MELBER:  Yes. And, historically, that`s been true.

Let`s get into Mayor Bloomberg`s policies. We know a lot about him from, as mentioned, the administration that you served in for a period of time.

One of the ones that`s gotten the most attention, of course, is stop and frisk, which was ruled to be racial profiling. For folks outside of New York who don`t remember, we will show you some of the statistics here. The vast majority of these people stopped were minorities, black or Latino, 87 percent. That`s part of why courts struck down parts of it.

Why was it important to Mayor Bloomberg to run this policy as mayor?

SHEEKEY:  Mike came into mayor in New York City in 2002, as you know, shortly after 9/11. And there were still 800 murders in New York City.

Most of the people that were murdered on the streets of New York were young men of color, and Mike was determined to do something about it. So getting guns off the street, reducing murders in half, which he did, was an important part of that.

That said, Mike also, unlike any other mayor in this country...


MELBER:  We will deal with that, and then go forward.

SHEEKEY:  Yes, sure.

MELBER:  You view your campaign`s position is that that racial profiling, the stop and frisk policing lowered the murder rate? That`s your contention?

SHEEKEY:  What my contention is that Mike was going to do everything that he could. And that was an important part of the policy.

What Mike later said is that he got it wrong.


MELBER:  Well, let`s slow down.


SHEEKEY:  No, no, let`s answer the question.
::::
THE TASK »
Use the interview about Mayor Bloomberg's policies to answer these.
(a) What percentage of the people stopped were black or Latino?
(b) How many murders does Sheekey say there still were in New York City when Bloomberg came in as mayor?
(c) According to Sheekey, what did Mike later say?
::::
DFT results

## MgTeO4 (space group Pbcn)
r²SCAN results
ρ: 5.28 g/cm³
decomposition energy ΔE_d (compound minus competing phases): 35 meV/atom
E_coh per atom: 4.30 eV atom⁻¹

## Nb3C2 (space group R-3m)
r²SCAN results
ρ: 7.75 g/cm³
E_coh per atom: 7.54 eV atom⁻¹
density of states at the Fermi energy: 0.34 per eV per atom

## Ba4Au3Ga (space group Pmm2)
r²SCAN+rVV10 results
ρ: 7.55 g/cm³
decomposition energy ΔE_d (compound minus competing phases): 41 meV/atom
E_coh per atom: 3.57 eV atom⁻¹
density of states at the Fermi energy: 0.61 per eV per atom

## DyTiSbO6 (space group P312)
r²SCAN+rVV10 results
ρ: 6.38 g/cm³
decomposition energy ΔE_d (compound minus competing phases): 30 meV/atom

## Ho2NiSi (space group Amm2)
r²SCAN results
ρ: 8.34 g/cm³
decomposition energy ΔE_d (compound minus competing phases): 41 meV/atom
density of states at the Fermi energy: 0.67 per eV per atom

## NaC10NF14 (space group P-1)
r²SCAN results
ρ: 2.20 g/cm³
decomposition energy ΔE_d (compound minus competing phases): 296 meV/atom
E_coh per atom: 4.81 eV atom⁻¹

## Nb3S2 (space group I4/mmm)
rev-vdW-DF2 results
ρ: 6.65 g/cm³
decomposition energy ΔE_d (compound minus competing phases): 72 meV/atom
density of states at the Fermi energy: 0.43 per eV per atom

## Hf2NbC (space group R-3m)
r²SCAN results
ρ: 11.35 g/cm³
decomposition energy ΔE_d (compound minus competing phases): 157 meV/atom
E_coh per atom: 7.12 eV atom⁻¹
density of states at the Fermi energy: 0.63 per eV per atom

## SrNiIn4 (space group Cmcm)
r²SCAN results
ρ: 7.14 g/cm³
decomposition energy ΔE_d (compound minus competing phases): 16 meV/atom
E_coh per atom: 3.07 eV atom⁻¹
density of states at the Fermi energy: 0.37 per eV per atom

## CaCu2Ga2 (space group P4/nmm)
r²SCAN results
ρ: 5.85 g/cm³
decomposition energy ΔE_d (compound minus competing phases): 22 meV/atom
E_coh per atom: 3.45 eV atom⁻¹
density of states at the Fermi energy: 0.43 per eV per atom

## Bi2TeSe2 (space group Pnma)
r²SCAN+rVV10 results
ρ: 7.40 g/cm³
decomposition energy ΔE_d (compound minus competing phases): 47 meV/atom
E_coh per atom: 2.92 eV atom⁻¹
observed: Bi2TeSe2 (skippenite, R-3m): density 7.94 g/cm³ (calculated from X-ray cell)

## Ba2GeSe2S2 (space group Ama2)
r²SCAN+rVV10 results
ρ: 4.52 g/cm³
decomposition energy ΔE_d (compound minus competing phases): 31 meV/atom
E_coh per atom: 4.51 eV atom⁻¹

## Mg6MnS8 (space group Fm-3m)
r²SCAN results
ρ: 2.76 g/cm³
decomposition energy ΔE_d (compound minus competing phases): 14 meV/atom
E_coh per atom: 3.96 eV atom⁻¹

## LuSn2 (space group Cmcm)
r²SCAN results
ρ: 9.13 g/cm³
decomposition energy ΔE_d (compound minus competing phases): -24 meV/atom
E_coh per atom: 4.12 eV atom⁻¹
density of states at the Fermi energy: 0.37 per eV per atom

## HgCd2O3 (space group C2/m)
r²SCAN results
ρ: 8.89 g/cm³
decomposition energy ΔE_d (compound minus competing phases): 6 meV/atom
E_coh per atom: 2.84 eV atom⁻¹

## Y2O2Te (space group I4/mmm)
r²SCAN results
ρ: 5.84 g/cm³
decomposition energy ΔE_d (compound minus competing phases): -108 meV/atom
E_coh per atom: 6.49 eV atom⁻¹

## YWN2 (space group Pnma)
r²SCAN+rVV10 results
ρ: 10.50 g/cm³
decomposition energy ΔE_d (compound minus competing phases): -36 meV/atom
E_coh per atom: 6.90 eV atom⁻¹
density of states at the Fermi energy: 0.06 per eV per atom

## In2PbTe (space group I-42d)
HSE06+D3 results
ρ: 6.50 g/cm³
decomposition energy ΔE_d (compound minus competing phases): 197 meV/atom

## La2N (space group R-3m)
optB86b-vdW results
ρ: 6.31 g/cm³
decomposition energy ΔE_d (compound minus competing phases): 45 meV/atom
density of states at the Fermi energy: 1.14 per eV per atom

## Al2CS (space group P-3m1)
optB86b-vdW results
ρ: 2.62 g/cm³
decomposition energy ΔE_d (compound minus competing phases): -27 meV/atom

## GdCo3B2 (space group P6/mmm)
r²SCAN results
ρ: 9.06 g/cm³
decomposition energy ΔE_d (compound minus competing phases): 36 meV/atom
E_coh per atom: 5.47 eV atom⁻¹
density of states at the Fermi energy: 0.34 per eV per atom

## Rh3In2S2 (space group R-3m)
r²SCAN results
ρ: 8.01 g/cm³
decomposition energy ΔE_d (compound minus competing phases): -41 meV/atom
density of states at the Fermi energy: 0.46 per eV per atom

## RuSi2 (space group Cmce)
r²SCAN results
ρ: 6.25 g/cm³
decomposition energy ΔE_d (compound minus competing phases): -47 meV/atom
E_coh per atom: 5.78 eV atom⁻¹

## SrCaCu2O4 (space group P4/mmm)
r²SCAN+U results
ρ: 5.32 g/cm³
decomposition energy ΔE_d (compound minus competing phases): 12 meV/atom

## Heusler LaAg2In
r²SCAN results
ρ: 8.34 g/cm³
decomposition energy ΔE_d (compound minus competing phases): 16 meV/atom
density of states at the Fermi energy: 0.35 per eV per atom

## TaNb4C5 (space group Immm)
r²SCAN results
ρ: 9.06 g/cm³
decomposition energy ΔE_d (compound minus competing phases): 10 meV/atom
E_coh per atom: 7.82 eV atom⁻¹
density of states at the Fermi energy: 0.35 per eV per atom

## InHf4N3 (space group P63/mmc)
r²SCAN results
ρ: 12.79 g/cm³
decomposition energy ΔE_d (compound minus competing phases): 6 meV/atom
E_coh per atom: 6.80 eV atom⁻¹
density of states at the Fermi energy: 0.22 per eV per atom

## Pt2CdZn (space group P4/mmm)
r²SCAN results
ρ: 15.15 g/cm³
decomposition energy ΔE_d (compound minus competing phases): -4 meV/atom
E_coh per atom: 3.99 eV atom⁻¹
density of states at the Fermi energy: 0.23 per eV per atom

## NiZn4 (space group I4/m)
r²SCAN results
ρ: 8.26 g/cm³
decomposition energy ΔE_d (compound minus competing phases): 47 meV/atom
E_coh per atom: 2.23 eV atom⁻¹
density of states at the Fermi energy: 0.23 per eV per atom

## LiNbO3-type MgSnO3
r²SCAN results
ρ: 5.70 g/cm³
decomposition energy ΔE_d (compound minus competing phases): 6 meV/atom
E_coh per atom: 5.01 eV atom⁻¹

## Sc3MgIn4 (space group I4/mmm)
r²SCAN results
ρ: 5.80 g/cm³
decomposition energy ΔE_d (compound minus competing phases): 23 meV/atom
E_coh per atom: 3.40 eV atom⁻¹
density of states at the Fermi energy: 0.47 per eV per atom

## NaPd2Te3 (space group P-3m1)
r²SCAN results
ρ: 6.30 g/cm³
decomposition energy ΔE_d (compound minus competing phases): 16 meV/atom
E_coh per atom: 3.22 eV atom⁻¹
density of states at the Fermi energy: 0.02 per eV per atom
::::
ANSWER SECTION »
(a) 87 percent
(b) 800
(c) That he got it wrong